- [WHAT THIS TASK INVOLVES]
Answer these questions from the text on centurion techniques below.
1. How is a low jump performed?
2. What does the power wave look like?
3. Which move is the fastest grounded move?

** Opening SELECTED EXCERPT block **

Movement Techniques - Centurion Mode
Low Jumping: Low Jumping is exactly what it sounds like. Low height jumps. They allow the centurion to move around the screen faster, while having options. When the centurion is walking, he only has access to his neutral attacks, (standing punch/kick crouching punch kick) but when he is jumping he has access to movement and fast attacks. Low jumping is accomplished by just tapping the jump button. The lighter the better. Low jumping is the first thing you need to learn to get better at Altered Beast. It opens up the game quite a bit, speeds up the action, and presents more options for movement, attacking, and power wave positioning.

High Jumping

Neutral Ranging
High-Jump Rapid Fire Attacks
Low-Jump Rapid Fire Attacks

Power Wave Shenanigans
The power wave appears as a blue aura around all the centurions attacks. They cause more damage, and the power wave dissipates over time. This is a very powerful aspect of the move, because the centurion can move around a bit while the power wave dissipates. This allows for a lot of offensive and defensive techniques that can be utilized by taking advantage of the window of time after an attack finishes and when a power wave completely disappears.

Movement During Dissipation
All moves j./st./cr.p/k power waves dissipate with recovery frames, and with most of them, you still have time to move.

Crouching Up Kick
- cr.k (up kick) allows fast recovery, so you can set power wave shield that can protect you from above (stop Skinny Orcuses or maybe the stage 4 Hammer Demons as Level 3 centurion)

Crouching Punch
- cr.p is the fastest grounded move. It's also the shortest range, and fastest start-up.
- cr.p allows for "Creeping Wave". Crouch, punch, stand, walk, crouch, punch. Really fast. It's an advancing low-height wave that recovers really fast.

Standing Kick
- one of the slowest recovery moves, but allows for a really far range power wave, and you can still move a little bit after. Time it right, and some enemies can walk into it. (Slow Feet, Grave Masters, Etc.)
- st.k allows for "far power wall" scenarios if you can get the walk away or immediately jump away from the move. Some enemies will just stop. (Headless Horrors, some Grave Masters) and this allows you to move, especially if you low jump away from the move.

Low Jump Kick
- n.sj.k(power wave) -> fade (jumping away): If you do a neutral low/short jump, immediately kick, then pull away from the target, you'll effectively fade away from them, leaving the power wave floating in air. You can still attack while you fade, it's a powerful set up for when you are surrounded.
- n.sj.p(power wave) -> high fade (jumping away): Same as above, but for enemies in the air, or who will be descending into the power wave.

Helpful Attack Sequences
Some moves complement one another, either by hiding their start up frames behind power waves, or allowing you to control ranges with the power waves. Experiment with sequences to find some simple waves to put as much plasma on the screen as possible.

** Closing SELECTED EXCERPT block **
** Opening INFORMATION GIVEN block **

| Compound | Space group | System | Functional | Remark | Result |
|---|---|---|---|---|---|
| cubic boron monophosphide | - | tungsten substituting for boron, defect charge -1, carrier-phonon scattering not included | HSE06 (partly with r2SCAN force constants) + T-matrix and Boltzmann transport | the same calculation in r2SCAN missed its lab check on dopants that give free carriers; rough, as it's largely extrapolated to long waves; from a small supercell, whose images affect the defect strongly | lattice thermal conductivity at 300 K for a defect concentration of 1 × 10²¹ cm⁻³ 29.5 W/m-K |
| cubic indium monophosphide | F-43m | hafnium substituting for indium, defect charge +1, carrier-phonon scattering not included | HSE06 (partly with r2SCAN force constants) + T-matrix and Boltzmann transport | the same calculation in r2SCAN missed its lab check on dopants that give free carriers; the defect's scattering is probably a little low | lattice thermal conductivity at 300 K for a defect concentration of 1 × 10¹⁷ cm⁻³ 71.6 W/m-K; phonon heat conductivity for 1 × 10¹⁸ defects per cubic centimetre at 300 K 70.1 W/m-K; lattice thermal conductivity at 300 K for a defect concentration of 1 × 10¹⁹ cm⁻³ 59.8 W/m-K; phonon thermal conductivity at 300 K and a defect density of 1 × 10²⁰ cm⁻³ 32.9 W/m-K; lattice thermal conductivity at 300 K for a defect concentration of 1 × 10²¹ cm⁻³ 13.1 W/m-K |
| 4H-carborundum | - | magnesium substituting for carbon, 4H, C k site, charge state +2, 2 unpaired electrons, off-site Mg, free-carrier scattering neglected, directionally averaged | r2SCAN + T-matrix and Boltzmann transport | this method missed its lab check on dopants that give free carriers; the defect's scattering is probably a little low; leaves out scattering by the defect's spin or reorientation; may not be converged in the phonon mesh | lattice thermal conductivity at 300 K for a defect concentration of 1 × 10¹⁷ cm⁻³ 426 W/m-K; phonon heat conductivity for 1 × 10¹⁸ defects per cubic centimetre at 300 K 408 W/m-K; lattice thermal conductivity at 300 K for a defect concentration of 1 × 10¹⁹ cm⁻³ 320 W/m-K; phonon thermal conductivity at 300 K and a defect density of 1 × 10²⁰ cm⁻³ 157 W/m-K |
| monoclinic HfO2 | P21/c | interstitial Li, charge +1, no free-carrier scattering, 1e20 defects/cm³, averaged over directions | HSE06 (partly with r2SCAN force constants) + T-matrix and Boltzmann transport | the same calculation in r2SCAN missed its lab check on dopants that give free carriers; the defect's scattering is probably a little low; the host's anharmonic force constants fit less well than usual; rough, as an atom is too loosely held to be harmonic | κ_lat at 300 K with defect-induced IFC changes alone (defect mass set to zero) 12.0 W/m-K |
| zinc-blende GeSi | F-43m | Ru on Si's site, ordered model, neutral, 1e20 defects/cm³ | HSE06 (partly with r2SCAN force constants) + T-matrix and Boltzmann transport | the same calculation in r2SCAN missed its lab check; from a small supercell, whose images affect the defect strongly; the real, disordered material conducts heat much less well | κ_ph at 300 K for a 20 nm phonon-boundary scattering length 8.23 W/m-K; κ_ph at 300 K for a 100 nm phonon-boundary scattering length 17.2 W/m-K; κ_ph at 300 K for a 1000 nm phonon-boundary scattering length 31.1 W/m-K |
| zinc-blende indium monoarsenide | F-43m | phosphorus substituting for indium, defect charge +2, concentration 1e20 cm⁻³, carrier-phonon scattering not included | r2SCAN + T-matrix and Boltzmann transport | this method missed its lab check on dopants that give free carriers; the defect's scattering is probably a little low; the host's gap nearly or wholly closes in this functional | lattice thermal conductivity at 300 K with defect scattering from force-constant changes only 17.2 W/m-K |
| wurtzite aluminium nitride | P63mc | vanadium substituting for aluminum, defect charge +2, concentration 1e20 cm⁻³, carrier-phonon scattering not included | r2SCAN + T-matrix and Boltzmann transport | this method missed its lab check on dopants that give free carriers; the defect's scattering is probably a little low | κ_L (⊥ c, 300 K) 221 W/m-K; c-axis lattice thermal conductivity κ_L at 300 K 199 W/m-K |
| ZnInGaO4 | R3m | Zr on Zn's site, ordered model, charge +2, no free-carrier scattering, 1e20 defects/cm³, averaged over directions | r2SCAN + T-matrix and Boltzmann transport | this method missed its lab check on dopants that give free carriers; the real, disordered material conducts heat much less well | κ_L (300 K, defect mass perturbation only) 24.0 W/m-K |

** Closing INFORMATION GIVEN block **

- [ANSWER AREA]
1. By tapping the jump button, the lighter the better.
2. A blue aura around all the centurion's attacks.
3. The crouching punch (cr.p).